EXERCISE SET
1 - Check these statements against the patch email below, giving yes or no for each with an exact quote of the deciding words: (a) MGLRU currently checks and clears the young flag one PTE at a time; (b) Arm64 lacks support for contiguous PTEs; (c) a large folio always fits within CONT_PTE_SIZE.
2 - According to the patch email below, which Arm64-specific function already implements an optimization to clear the young flags for PTEs within a contiguous range?

TEXT UNDER STUDY
----
From: Baolin Wang <baolin.wang@linux.alibaba.com>
To: akpm@linux-foundation.org, david@kernel.org
Cc: catalin.marinas@arm.com, will@kernel.org,
lorenzo.stoakes@oracle.com, ryan.roberts@arm.com,
Liam.Howlett@oracle.com, vbabka@suse.cz, rppt@kernel.org,
surenb@google.com, mhocko@suse.com, riel@surriel.com,
harry.yoo@oracle.com, jannh@google.com, willy@infradead.org,
baohua@kernel.org, dev.jain@arm.com, axelrasmussen@google.com,
yuanchu@google.com, weixugc@google.com, hannes@cmpxchg.org,
zhengqi.arch@bytedance.com, shakeel.butt@linux.dev,
baolin.wang@linux.alibaba.com, linux-mm@kvack.org,
linux-arm-kernel@lists.infradead.org,
linux-kernel@vger.kernel.org
Subject: [PATCH 3/5] mm: add a batched helper to clear the young flag for large folios
Date: Tue, 24 Feb 2026 09:56:06 +0800 [thread overview]
Message-ID: <bfbe28e381b02452b455498e7ea82662e83a3865.1771897150.git.baolin.wang@linux.alibaba.com> (raw)
In-Reply-To: <cover.1771897150.git.baolin.wang@linux.alibaba.com>
Currently, MGLRU will call ptep_clear_young_notify() to check and clear the
young flag for each PTE sequentially, which is inefficient for large folios
reclamation.
Moreover, on Arm64 architecture, which supports contiguous PTEs, the Arm64-
specific ptep_test_and_clear_young() already implements an optimization to
clear the young flags for PTEs within a contiguous range. However, this is not
sufficient. Similar to the Arm64 specific clear_flush_young_ptes(), we can
extend this to perform batched operations for the entire large folio (which
might exceed the contiguous range: CONT_PTE_SIZE).
----
AVAILABLE DATA

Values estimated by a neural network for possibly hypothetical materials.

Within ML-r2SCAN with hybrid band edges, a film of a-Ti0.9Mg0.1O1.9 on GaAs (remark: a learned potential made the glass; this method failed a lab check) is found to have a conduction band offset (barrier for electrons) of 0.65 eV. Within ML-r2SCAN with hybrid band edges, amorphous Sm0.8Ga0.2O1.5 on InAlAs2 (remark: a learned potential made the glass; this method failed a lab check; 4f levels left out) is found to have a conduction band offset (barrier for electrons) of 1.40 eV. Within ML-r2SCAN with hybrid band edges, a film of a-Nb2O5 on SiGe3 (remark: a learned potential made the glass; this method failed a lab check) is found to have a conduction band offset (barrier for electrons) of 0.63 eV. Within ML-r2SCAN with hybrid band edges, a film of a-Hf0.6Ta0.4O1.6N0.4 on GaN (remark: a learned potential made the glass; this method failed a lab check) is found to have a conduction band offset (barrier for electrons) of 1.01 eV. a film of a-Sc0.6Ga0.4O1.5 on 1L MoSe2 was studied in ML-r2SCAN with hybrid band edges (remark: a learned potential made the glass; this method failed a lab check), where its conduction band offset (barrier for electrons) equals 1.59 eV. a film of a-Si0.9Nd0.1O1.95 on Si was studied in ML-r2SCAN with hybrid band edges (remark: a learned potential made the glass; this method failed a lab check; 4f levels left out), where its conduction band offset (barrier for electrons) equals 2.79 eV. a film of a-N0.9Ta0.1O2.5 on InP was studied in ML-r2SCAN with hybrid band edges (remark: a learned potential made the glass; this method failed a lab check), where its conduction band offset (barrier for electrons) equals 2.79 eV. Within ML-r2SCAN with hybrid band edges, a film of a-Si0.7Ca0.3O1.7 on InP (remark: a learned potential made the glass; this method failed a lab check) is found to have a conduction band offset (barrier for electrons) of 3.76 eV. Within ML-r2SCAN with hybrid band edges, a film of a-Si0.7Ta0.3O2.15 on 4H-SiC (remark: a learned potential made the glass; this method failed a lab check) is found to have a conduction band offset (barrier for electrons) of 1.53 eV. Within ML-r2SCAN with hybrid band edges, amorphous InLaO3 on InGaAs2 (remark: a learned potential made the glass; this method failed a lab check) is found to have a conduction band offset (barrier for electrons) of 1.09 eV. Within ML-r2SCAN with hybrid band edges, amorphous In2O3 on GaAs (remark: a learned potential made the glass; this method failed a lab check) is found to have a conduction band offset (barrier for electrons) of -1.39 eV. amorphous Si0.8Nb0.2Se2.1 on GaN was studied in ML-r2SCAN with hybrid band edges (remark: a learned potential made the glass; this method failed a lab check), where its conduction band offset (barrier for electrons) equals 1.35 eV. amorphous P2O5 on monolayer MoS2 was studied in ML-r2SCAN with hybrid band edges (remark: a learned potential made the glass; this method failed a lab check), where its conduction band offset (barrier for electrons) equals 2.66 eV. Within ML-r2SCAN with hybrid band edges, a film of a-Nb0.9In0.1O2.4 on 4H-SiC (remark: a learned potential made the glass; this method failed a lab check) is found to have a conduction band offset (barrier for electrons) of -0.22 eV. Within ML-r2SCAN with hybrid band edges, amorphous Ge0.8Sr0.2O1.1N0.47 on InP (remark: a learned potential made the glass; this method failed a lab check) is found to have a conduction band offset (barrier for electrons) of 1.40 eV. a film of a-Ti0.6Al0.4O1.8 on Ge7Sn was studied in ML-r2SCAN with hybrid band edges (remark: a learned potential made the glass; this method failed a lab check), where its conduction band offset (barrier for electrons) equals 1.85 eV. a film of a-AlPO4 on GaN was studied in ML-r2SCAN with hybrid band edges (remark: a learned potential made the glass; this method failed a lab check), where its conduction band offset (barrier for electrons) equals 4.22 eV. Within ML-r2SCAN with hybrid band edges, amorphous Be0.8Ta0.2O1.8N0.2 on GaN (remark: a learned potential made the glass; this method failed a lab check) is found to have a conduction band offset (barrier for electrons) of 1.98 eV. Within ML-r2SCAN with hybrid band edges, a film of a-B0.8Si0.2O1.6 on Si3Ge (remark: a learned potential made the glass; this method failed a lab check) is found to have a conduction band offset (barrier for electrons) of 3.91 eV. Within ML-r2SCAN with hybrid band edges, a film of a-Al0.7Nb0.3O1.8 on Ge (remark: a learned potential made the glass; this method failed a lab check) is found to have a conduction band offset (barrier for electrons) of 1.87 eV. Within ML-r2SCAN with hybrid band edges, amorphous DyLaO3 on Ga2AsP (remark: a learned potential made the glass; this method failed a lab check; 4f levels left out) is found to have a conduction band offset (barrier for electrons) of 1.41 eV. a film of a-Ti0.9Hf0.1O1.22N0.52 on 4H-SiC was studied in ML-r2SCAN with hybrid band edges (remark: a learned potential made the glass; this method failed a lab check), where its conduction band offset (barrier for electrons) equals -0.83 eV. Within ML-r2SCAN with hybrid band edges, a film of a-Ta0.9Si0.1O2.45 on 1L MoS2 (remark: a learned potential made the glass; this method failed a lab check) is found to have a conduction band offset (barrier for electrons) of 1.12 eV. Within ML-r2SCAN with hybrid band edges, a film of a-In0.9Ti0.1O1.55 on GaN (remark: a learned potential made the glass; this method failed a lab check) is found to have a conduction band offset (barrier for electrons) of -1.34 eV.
----
ANSWERS BY TASK
1 -
(a) Yes: "check and clear the young flag for each PTE sequentially".
(b) No: "Arm64 architecture, which supports contiguous PTEs".
(c) No: "might exceed the contiguous range: CONT_PTE_SIZE".

2 - ptep_test_and_clear_young()